Though it may seem paradoxical, the “gay agenda” today is fundamentally conservative. Neither gay activists nor mainstream conservatives will be happy to admit this, of course. Those in the conservative movement resistant to making peace with the main criteria of this program—the extension of civil marriage rights, the right to serve openly in the military, the right to adopt children, and the acceptance of homosexuality itself as a benign, naturally occurring feature of humanity—continue to think of the gay rights movement as it was in its heyday of the immediate post-Stonewall era. They see gay people as threats to the traditional American family structure and social order, which, to be fair, most of the prominent gay activists at the time were.
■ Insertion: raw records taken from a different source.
Relaxed structures from a DFT study of a Si dangling bond (backed by two Si and one O) near the interface of HfO2/SiO2 on Si(001)

They can include metastable forms and reference structures, such as a clean host or a free molecule. Learned potentials proposed many of the starting structures, and made any amorphous part.

A reaction's end (H5Hf33O130Si122, charge -1), relaxed in r2SCAN:
290
Lattice="10.8885 0 0 0 10.8885 0 1.0762 -0.3654 37.9438" pbc="T T T"
Si 4.081 9.369 0.016
O 2.852 2.713 0.119
H 5.571 10.803 0.129
O 8.292 8.114 0.174
Si 4.021 3.842 0.293
Si 9.443 9.258 0.272
Si 1.607 1.69 0.421
Si 1.925 6.981 0.381
Si 7.155 6.988 0.5
Si 7.549 1.838 0.574
Si 9.202 3.612 0.617
H 5.691 0.123 0.861
Si 2.882 10.851 1.504
Si 5.671 2.773 1.649
Si 0.206 8.12 1.557
Si 5.526 8.249 1.62
Si 8.467 0.018 1.715
Si 3.01 5.443 1.726
Si 0.113 2.753 1.845
Si 8.285 5.403 1.799
Si 4.227 1.345 2.923
Si 1.541 9.54 2.946
Si 9.753 6.793 3.015
Si 6.98 9.531 2.987
Si 1.553 4.142 3.078
Si 4.349 6.825 3.077
Si 9.779 1.29 3.183
Si 6.912 4.104 3.153
Si 5.608 0.015 4.336
Si 2.901 8.185 4.348
Si 2.929 2.724 4.363
Si 8.337 2.701 4.427
Si 0.201 5.484 4.435
Si 8.371 8.177 4.356
Si 5.622 5.477 4.508
Si 0.259 10.822 4.463
Si 4.271 9.537 5.735
Si 6.959 1.348 5.751
Si 1.598 1.362 5.77
Si 4.241 4.082 5.785
Si 9.72 4.084 5.767
Si 1.563 6.848 5.762
Si 7.038 6.836 5.79
Si 9.723 9.499 5.774
Si 2.943 0.01 7.143
Si 8.347 -0.005 7.095
Si 0.206 2.719 7.118
Si 5.627 2.724 7.117
Si 8.377 5.449 7.149
Si 2.899 5.472 7.12
Si 5.644 8.191 7.123
Si 11.083 8.158 7.144
Si 4.306 1.375 8.508
Si 9.703 1.357 8.463
Si 1.552 4.112 8.478
Si 6.987 4.076 8.484
Si 4.281 6.809 8.482
Si 9.734 6.806 8.523
Si 1.56 9.524 8.486
Si 7.015 9.545 8.491
Si 11.046 -0.024 9.818
Si 8.338 2.705 9.842
Si 2.946 2.781 9.825
Si 5.637 5.443 9.85
Si 5.684 0.023 9.861
Si 11.088 5.441 9.874
Si 2.94 8.179 9.85
Si 8.357 8.175 9.867
Si 1.552 1.377 11.066
Si 9.675 4.082 11.19
Si 1.575 6.818 11.213
Si 6.979 6.812 11.215
Si 4.343 9.535 11.195
Si 7.018 1.357 11.281
Si 4.307 4.102 11.265
Si 9.697 9.534 11.26
Si 2.956 0.085 12.401
Si 11.053 2.654 12.429
Si 2.956 5.512 12.602
Si 8.33 5.459 12.573
Si 5.671 8.18 12.628
Si 11.101 8.173 12.577
Si 8.322 -0.04 12.694
Si 5.669 2.728 12.655
Si 1.521 4.038 13.712
Si 1.659 9.606 13.752
Si 4.271 1.311 13.931
Si 9.779 1.324 13.929
Si 9.724 6.813 13.934
Si 7.005 4.118 14.032
Si 4.245 6.916 14.048
Si 6.995 9.481 14.155
Si 2.617 2.516 15.069
Si 10.93 5.18 15.074
Si 0.552 0.187 15.171
Si 8.723 2.967 15.191
Si 3.272 8.772 15.225
Si 5.086 10.399 15.241
Si 5.844 5.767 15.313
Si 8.233 7.845 15.462
O 1.562 1.392 15.626
O 9.837 4.083 15.692
O 7.052 6.765 15.781
H 0.831 5.807 16.158
O 3.052 3.333 16.411
O 8.175 2.189 16.527
H 5.357 -0.058 16.645
O 11.193 10.254 16.579
O 5.103 5.413 16.727
O 2.486 8.656 16.7
O 8.905 8.102 16.955
Si 1.28 9.367 17.544
O 6.473 3.56 17.903
Si 7.856 2.726 18.017
Si 2.587 3.387 17.957
O 10.024 5.921 17.999
O 1.064 3.982 18.086
Si 5.307 4.658 18.128
Si 9.781 7.513 18.195
O 11.22 8.252 18.236
O 9.22 3.479 18.516
O 2.677 1.903 18.574
O 3.822 4.215 18.645
Si 10.498 4.503 18.651
O 1.958 10.265 18.711
O 7.442 1.517 18.985
O 5.94 5.584 19.301
Si 2.067 0.77 19.532
O 9.002 7.753 19.632
O 0.568 1.294 19.902
O 6.665 10.086 19.997
O 10.725 4.757 20.223
Si 7.532 0.56 20.268
O 9.129 0.272 20.448
Si 6.388 5.202 20.812
O 2.933 0.598 20.883
Si 10.39 1.049 21.065
O 7.832 4.545 21.084
Si 9.2 8.005 21.226
Hf 6 8.815 21.327
O 5.287 4.17 21.446
O 6.387 6.676 21.514
O 10.372 8.966 21.589
O 7.08 1.223 21.662
O 3.254 5.773 21.668
Hf 9.721 4.48 21.833
O 10.032 2.433 21.908
O 4.145 8.246 21.872
O 9.326 6.595 22.081
O 7.863 8.586 22.06
O 2.856 3.156 22.177
Si 3.891 4.381 22.2
O 1.55 7.709 22.158
O 11.04 0.293 22.346
Si 3.016 7.201 22.373
O 5.39 10.294 22.589
Hf 3.155 1.048 22.796
Hf 0.694 9.248 23.131
O 11.295 4.825 23.151
Hf 7.589 6.654 23.338
O 2.586 9.969 23.294
Hf 6.582 0.863 23.551
O 4.908 1.974 23.595
O 1.594 1.824 23.738
O 6.475 5.026 23.82
O 3.841 4.62 23.855
Hf 10.438 1.552 23.971
O 8.412 1.995 24.015
O 8.864 4.881 23.955
O 3.352 7.228 24.047
O 5.883 7.636 24.037
Hf 4.439 9.213 24.139
Hf 1.849 3.84 24.181
Hf 10.433 6.047 24.74
O 11.465 7.843 24.666
O 10.638 10.612 24.741
O 8.734 7.468 24.793
O 6.225 10.16 24.904
Hf 7.505 3.622 25.017
Hf 5.046 5.94 24.987
O 3.723 0.346 25.064
O 11.006 3.084 25.265
O 1.385 5.494 25.469
O 6.586 1.686 25.555
Hf 4.548 2.209 25.735
O 2.723 3.021 25.902
O 5.59 4.025 25.928
Hf 2.161 7.329 26.016
O 3.722 8.784 26.039
O 6.704 6.285 26.324
O 3.764 6.037 26.506
O 8.604 9.784 26.529
O 9.796 6.009 26.612
Hf 6.818 -0.235 26.774
O 1.463 0.783 26.849
Hf 8.302 7.601 26.794
Hf 10.525 10.428 26.8
O 8.001 3.773 26.906
O 1.289 9.131 26.874
Hf 3.025 10.482 26.92
O 9.93 1.462 27.038
Hf 0.947 2.723 27.171
O 4.702 0.892 27.357
O 6.499 8.827 27.571
Hf 6.517 4.928 27.898
O 9.979 7.963 28.02
O 1.956 6.917 28.072
O 7.275 1.145 28.2
O 10.398 3.927 28.198
O 2.251 3.805 28.317
Hf 8.884 2.509 28.384
O 4.915 3.674 28.45
Hf 3.387 5.485 28.497
O 8.029 6.19 28.547
Hf 9.962 5.867 28.76
O 5.232 6.399 28.849
O 2.785 9.732 28.878
O 10.63 10.346 28.878
Hf 0.843 8.524 28.987
Hf 5.607 1.889 29.221
O 0.94 1.88 29.338
O 7.309 3.487 29.406
Hf 5.766 8.341 29.41
O 5.42 10.5 29.673
O 3.734 1.517 29.894
O 11.082 6.948 30.108
Hf 2.369 2.985 30.203
O 9.299 1.903 30.269
O 2.921 5.125 30.377
O 7.382 8.207 30.38
Hf 3.615 10.372 30.543
Hf 10.913 0.505 30.59
O 9.546 4.695 30.718
O 4.413 8.487 30.91
O 0.929 9.374 30.889
O 5.852 2.523 31.239
Hf 7.937 3.266 31.405
O 1.948 0.867 31.603
O 1.06 3.708 31.635
Si 10.585 4.529 31.939
Si 7.718 8.406 31.952
O 3.506 3.39 32.07
O 7.069 4.943 32.071
O 9.183 7.845 32.192
Hf 11.176 7.889 32.162
O 9.887 0.102 32.265
O 2.405 7.23 32.271
O 7.475 9.954 32.318
Si 4.833 2.606 32.521
Hf 2.526 5.201 32.467
O 7.81 1.707 32.595
O 11.246 5.834 32.606
O 3.198 9.843 32.714
O 6.508 7.596 32.768
Si 8.416 0.256 32.922
O 4.259 1.114 32.858
O 4.724 5.954 32.95
Si 2.741 0.485 33.002
O 9.759 3.618 33.031
Hf 4.053 7.964 33.015
Si 6.376 5.944 33.104
O 5.443 3.309 33.854
O 11.181 8.741 33.939
O 1.911 0.793 34.31
O 2.415 5.181 34.414
O 8.281 0.098 34.54
O 7.185 5.829 34.508
Si 9.984 3.469 34.706
O 3.394 7.572 34.836
O 11.498 2.892 35.047
O 8.751 2.571 35.177
O 9.656 4.949 35.245
O 9.234 7.486 35.228
O 3.484 2.532 35.31
Si 5.111 2.794 35.393
Si 10.733 8.148 35.373
O 6.214 1.58 35.533
Si 1.947 1.965 35.451
Si 8.482 6.069 35.48
Si 2.404 6.415 35.465
Si 7.831 1.28 35.551
O 11.791 6.972 35.701
O 5.422 3.809 36.625
O 10.801 9.218 36.614
O 1.846 1.28 36.906
O 2.771 5.799 36.919
O 8.284 0.872 37.025
O 7.875 5.968 36.973
H 10.738 3.659 37.216
O 3.955 7.834 37.872

O 1.791 7.099 7.1
O -0.79 3.281 7.822
O -3.322 4.504 7.836
O 1.75 4.496 7.827
O -0.781 8.453 7.829
Hf -2.642 2.765 8.832
Hf 2.445 2.761 8.835
Hf -0.092 5.004 8.837
Hf -0.1 10.195 8.839
O 1.181 1.238 9.739
O 1.179 6.414 9.729
O -1.359 6.533 9.738
O 3.708 6.54 9.671
O 1.172 3.818 10.165
O -1.366 3.929 10.173
O 3.699 3.941 10.153
O 1.167 9.011 10.187
Hf -0.099 2.404 11.123
Hf -2.615 5.351 11.133
Hf 2.437 5.361 11.127
Hf -0.096 7.591 11.135
O -0.727 5.797 12.037
O 4.246 5.865 11.953
O 1.731 1.878 12.11
O 1.75 7.098 12.089
O -3.137 4.476 12.828
O 1.787 4.504 12.834
O -0.834 8.361 12.789
O -0.701 3.208 12.868
Hf -2.603 2.754 13.816
Hf 2.454 2.762 13.819
Hf -0.082 5.002 13.792
Y -0.064 10.218 13.775
O 1.189 6.406 14.742
O -1.328 6.513 14.725
O 1.248 1.296 14.82
O -1.38 1.412 14.83
O 1.182 3.854 15.183
O -1.323 3.962 15.179
O 1.247 8.965 15.221
O 3.688 3.873 15.25
Hf -0.06 2.432 16.111
Hf 2.469 5.349 16.101
Hf -2.603 5.35 16.101
Hf -0.074 7.598 16.092
O 1.782 1.908 17.132
O 4.333 5.846 17.096
O -0.757 5.856 17.09
O 1.769 7.072 17.116
O -0.741 3.261 17.838
O -3.264 4.512 17.841
O 1.804 4.507 17.838
O -0.714 8.424 17.854
Hf -2.594 2.758 18.767
Hf 2.497 2.762 18.776
Hf -0.049 5.011 18.765
Hf -0.044 10.186 18.766
O -1.326 1.363 19.736
O -3.863 6.404 19.748
O 1.211 6.404 19.745
O -1.324 6.538 19.741
O 1.23 3.813 20.165
O -1.305 3.957 20.164
O 3.772 3.96 20.171
O 1.234 8.989 20.167
Hf -0.051 2.422 21.069
Hf -2.587 5.345 21.072
Hf 2.488 5.348 21.072
Hf -0.05 7.601 21.072
O 1.793 1.906 22.075
O -0.746 5.866 22.076
O 4.329 5.867 22.075
O 1.792 7.084 22.075
O -0.719 3.264 22.795
O -3.258 4.507 22.797
O 1.82 4.507 22.796
O -0.718 8.443 22.797
Hf -2.564 2.755 23.736
Hf 2.512 2.755 23.736
Hf -0.026 5.015 23.736
Hf -0.027 10.195 23.736
O -1.303 1.378 24.723
O -3.841 6.392 24.723
O 1.235 6.393 24.723
O -1.303 6.557 24.723
O 1.25 3.787 25.114
O -1.288 3.983 25.114
O 3.788 3.984 25.115
O 1.25 8.966 25.114
Hf -0.045 2.439 26.052
Hf -2.583 5.331 26.052
Hf 2.493 5.331 26.052
Hf -0.045 7.618 26.052
O 1.674 1.824 27.131
O -0.864 5.947 27.131
O 4.212 5.947 27.131
O 1.674 7.003 27.131
O -0.742 3.313 27.708
O -3.28 4.457 27.708
O 1.796 4.457 27.708
O -0.742 8.492 27.708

Many had no interest in monogamous marriage, which they viewed as patriarchal and misogynist.
But today, there are no calls for free love or the sanctifying of bathhouses as battlegrounds for civil rights. The young gay activists protesting today do so in order to get married. They want to join a bedrock institution, not tear it apart. In this, they are taking up the mantle of the men and women who decided they had had enough harassment at the hands of the New York City police department. Though the modern gay rights movement was considered part of the counterculture, which in most respects it once was, the spark that lit its flame was a call to one of the most basic constitutional principles: freedom of association.
The same conservative impulses characterize the push for open service in the military. In the 1960s and 1970s some gay activists were rooting for a Vietcong victory and voyaging to Cuba to help realize Fidel Castro’s communist revolution. Today, a major demand of the country’s most prominent gay groups is the right to join the U.S. military. Such a position would be unimaginable to many of the gay activists of the early years, who, with some notable exceptions, were down-the-line hard leftists.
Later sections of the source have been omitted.